### Problem to solve:
Starting at the first line of the entries below, output every line exactly, up to and including the line with "in the (0001)".

### Dataset records:
++++++++++++++++++++

{"formula": "Ag", "sg": "Im3̄m", "xc": "DFT-r2SCAN", "volume per atom [Å³ per atom]": 17.4, "observed": "Ag (Fm-3m): volume = 17.05 Å³/atom (293 K, diffraction)"}
{"formula": "zinc-blende InP", "xc": "vdW-DF-cx", "volume per atom [Å³ per atom]": 26.2, "observed": "volume = 25.03 Å³/atom (diffraction)"}
{"formula": "Fe₄Co₅Ni", "sg": "Cmmm", "xc": "DFT-PBEsol", "crystallographic density D_x [g/cm³]": 8.750, "mean NN distance [Å]": 2.416, "a-axis length [Å]": 2.806, "b-axis lattice constant [Å]": 3.960, "cell length c [Å]": 19.70, "mean Ni-site bond distance (CN = 14) [Å]": 2.574}
{"formula": "VSnS₂Se₂", "sg": "P3m1", "case": "-0.8% biaxial strain in the (0001) plane", "xc": "r²SCAN+rVV10", "density of electronic states g(E) within roughly 0.2 eV on either side of the Fermi level [states/eV per atom]": 0.345, "spin polarisation near the Fermi level [%]": 73.58, "largest single-site spin moment (m_max) [μ_B]": 1.369}
{"formula": "CHfSiO₆", "sg": "P1", "case": "+2% biaxial strain in the (100) plane", "xc": "DFT-PBEsol", "remark": "doubtful", "hole effective mass (harmonic mean over directions) [mₑ]": 2.536}
{"formula": "In3GaTeSe3", "sg": "P3m1", "xc": "LAK", "calculated energy gap [eV]": 0.76}
{"formula": "cubic perovskite CaNbO₃", "sg": "Pm3̄m", "xc": "MACE-MPA-0 (machine-learned potential)", "remark": "without LO-TO splitting", "highest Γ-point phonon frequency [cm^-1]": 586}
{"formula": "rhombohedral CsGeCl₃", "sg": "R3m", "case": "-0.75% uniaxial strain along [1-100]", "xc": "SevenNet-l3i5 (machine-learned potential)", "volume per atom [Å³ per atom]": 34.6}
{"formula": "PbPSe₃", "case": "two-dimensional structure", "xc": "DFT-r2SCAN", "CBM depth below vacuum [eV]": 4.02}
{"formula": "NiHfF₆", "sg": "Fm3̄m", "xc": "DFT-PBEsol", "net spin moment [μB/atom]": 0.25}
{"formula": "Ge₉SnSi₂", "sg": "Cm", "case": "+4.5% uniaxial strain along [010], other dimensions held", "xc": "GFN1-xTB (tight binding)", "E_strained − E_unstrained [meV per atom]": 16.24, "σ_uniaxial (tensile > 0) [GPa]": 4.450}
{"formula": "Y2HfTiO7", "sg": "Cm", "case": "-2% biaxial strain in the (010) plane", "xc": "SevenNet-l3i5+D3(BJ) (machine-learned potential)", "E_strained − E_unstrained [meV per atom]": 5.815, "average in-plane stress (σ_xx + σ_yy)/2 (tensile > 0) [GPa]": -2.984}
{"formula": "TiNb₆N₇", "sg": "R3̄m", "xc": "DFT-PBE", "remark": "doubtful: it includes the strain energy of another functional's geometry", "formation energy from the elements [eV atom⁻¹]": -1.30}
{"formula": "sinoite (Si₂N₂O)", "case": "-1% uniaxial strain along [100]", "xc": "PET-MAD-S 1.6 (machine-learned potential)", "E_strained − E_unstrained [meV per atom]": 1.048, "σ_uniaxial (tensile > 0) [GPa]": -2.797}
{"formula": "TaNbO₅", "sg": "P2/m", "case": "+1.2% biaxial strain in the (001) plane", "xc": "DFT-PBEsol", "volume per atom [Å³ per atom]": 17.7}
{"formula": "ScAl₃N₄", "sg": "P3m1", "case": "at 16 GPa", "xc": "DFT-HSE06", "calculated energy gap [eV]": 4.34}
{"formula": "Ti₄Co₇Ge₆", "sg": "Im3̄m", "case": "at 4 GPa", "xc": "DFT-PBEsol", "remark": "doubtful", "density of electronic states g(E) within roughly 0.4 eV on either side of the Fermi level [states/eV per atom]": 0.603}
{"formula": "MgCdF₄", "sg": "Cmmm", "case": "-0.5% biaxial strain in the (001) plane", "xc": "DFT-PBEsol", "a-axis length [Å]": 6.928, "b-axis lattice constant [Å]": 6.934, "cell length c [Å]": 3.256, "crystallographic density D_x [g/cm³]": 4.516, "mean NN distance [Å]": 2.032, "minimum first-shell coordination distance d_min of Cd [Å]": 2.218}
{"formula": "IrCu", "sg": "Pm3̄m", "xc": "WC", "remark": "doubtful", "density of electronic states g(E) within roughly 0.2 eV on either side of the Fermi level [states/eV per atom]": 1.548, "largest single-site spin moment (m_max) [μ_B]": 0.378}
{"formula": "Pt3S2Se4", "sg": "Cm", "case": "+1% uniaxial strain along [001]", "xc": "DFT (LDA)", "calculated energy gap [eV]": 0.00}
{"formula": "NbWTe₄", "sg": "P6̄m2", "case": "-1% uniaxial strain along [1-100]", "xc": "DFT-PBE", "density of electronic states g(E) within roughly 0.2 eV on either side of the Fermi level [states/eV per atom]": 0.554}
{"formula": "Sr₂ZrSnO₆", "sg": "I4/m", "xc": "rigid-ion Morse (force field)", "volume per atom [Å³ per atom]": 13.7}
{"formula": "In₃GaTe₂Se₂", "sg": "P3m1", "case": "+1% uniaxial strain along [1-100]", "xc": "PBE+D3(BJ)", "volume per atom [Å³ per atom]": 31.0}
{"formula": "HfSnO₄", "sg": "Pmma", "xc": "DFT-r2SCAN", "orientationally averaged electronic relative permittivity ε_r,∞": 2.830, "static refractive index n(0) averaged over directions": 1.682}
{"formula": "TiO₂-II", "sg": "Pbcn", "case": "-0.8% uniaxial strain along [001]", "xc": "MACE-MPA-0 (machine-learned potential)", "E_strained − E_unstrained [meV per atom]": 0.510, "σ_uniaxial (tensile > 0) [GPa]": -1.932}
{"formula": "RuCo₂Cu", "sg": "Cm", "case": "+3% biaxial strain in the (100) plane, other dimensions held", "xc": "DFT (LDA)", "net spin moment [μB/atom]": 0.82}
{"formula": "Mn₂GaAl₂Ge", "sg": "P4mm", "xc": "DFT (LDA)", "density of electronic states g(E) within roughly 0.2 eV on either side of the Fermi level [states/eV per atom]": 0.362, "spin polarisation near the Fermi level [%]": -7.16, "largest single-site spin moment (m_max) [μ_B]": 2.236}
{"formula": "LaScO₃", "sg": "P3m1", "case": "at 3 GPa", "xc": "PET-OMAD-S (machine-learned potential)", "remark": "doubtful: it relaxed to a cell whose proportions differ from the given one's by over 8%", "volume per atom [Å³ per atom]": 13.3, "observed": "LaScO3 (Pnma) at ambient pressure: volume = 13.31 Å³/atom (diffraction)"}
{"formula": "TiNbGe₄", "sg": "F222", "case": "-4.5% biaxial strain in the (001) plane, other dimensions held", "xc": "DFT-PBEsol", "density of electronic states g(E) within roughly 0.2 eV on either side of the Fermi level [states/eV per atom]": 0.300, "E_strained − E_unstrained [meV per atom]": 68.52, "average in-plane stress (σ_xx + σ_yy)/2 (tensile > 0) [GPa]": -17.01}
{"formula": "ScLuAl2O6", "sg": "P-3m1", "xc": "DFT-PBE", "crystallographic density D_x [g/cm³]": 5.623, "mean NN distance [Å]": 1.932, "a-axis length [Å]": 3.304, "cell length c [Å]": 11.56, "mean Sc-site bond distance (CN = 6) [Å]": 2.148}
{"formula": "Hf₂GeNbO₈", "sg": "Amm2", "xc": "PET-OMat-S (machine-learned potential)", "volume per atom [Å³ per atom]": 11.3}
{"formula": "C14 Laves phase TiFe₂", "sg": "P6₃/mmc", "case": "-1% biaxial strain in the (11-20) plane", "xc": "MACE-MPA-0 (machine-learned potential)", "volume per atom [Å³ per atom]": 12.7, "observed": "unstrained TiFe2 (P63/mmc): volume = 13.00 Å³/atom (diffraction)"}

++++++++++++++++++++

### Exercise response:
{"formula": "Ag", "sg": "Im3̄m", "xc": "DFT-r2SCAN", "volume per atom [Å³ per atom]": 17.4, "observed": "Ag (Fm-3m): volume = 17.05 Å³/atom (293 K, diffraction)"}
{"formula": "zinc-blende InP", "xc": "vdW-DF-cx", "volume per atom [Å³ per atom]": 26.2, "observed": "volume = 25.03 Å³/atom (diffraction)"}
{"formula": "Fe₄Co₅Ni", "sg": "Cmmm", "xc": "DFT-PBEsol", "crystallographic density D_x [g/cm³]": 8.750, "mean NN distance [Å]": 2.416, "a-axis length [Å]": 2.806, "b-axis lattice constant [Å]": 3.960, "cell length c [Å]": 19.70, "mean Ni-site bond distance (CN = 14) [Å]": 2.574}
{"formula": "VSnS₂Se₂", "sg": "P3m1", "case": "-0.8% biaxial strain in the (0001) plane", "xc": "r²SCAN+rVV10", "density of electronic states g(E) within roughly 0.2 eV on either side of the Fermi level [states/eV per atom]": 0.345, "spin polarisation near the Fermi level [%]": 73.58, "largest single-site spin moment (m_max) [μ_B]": 1.369}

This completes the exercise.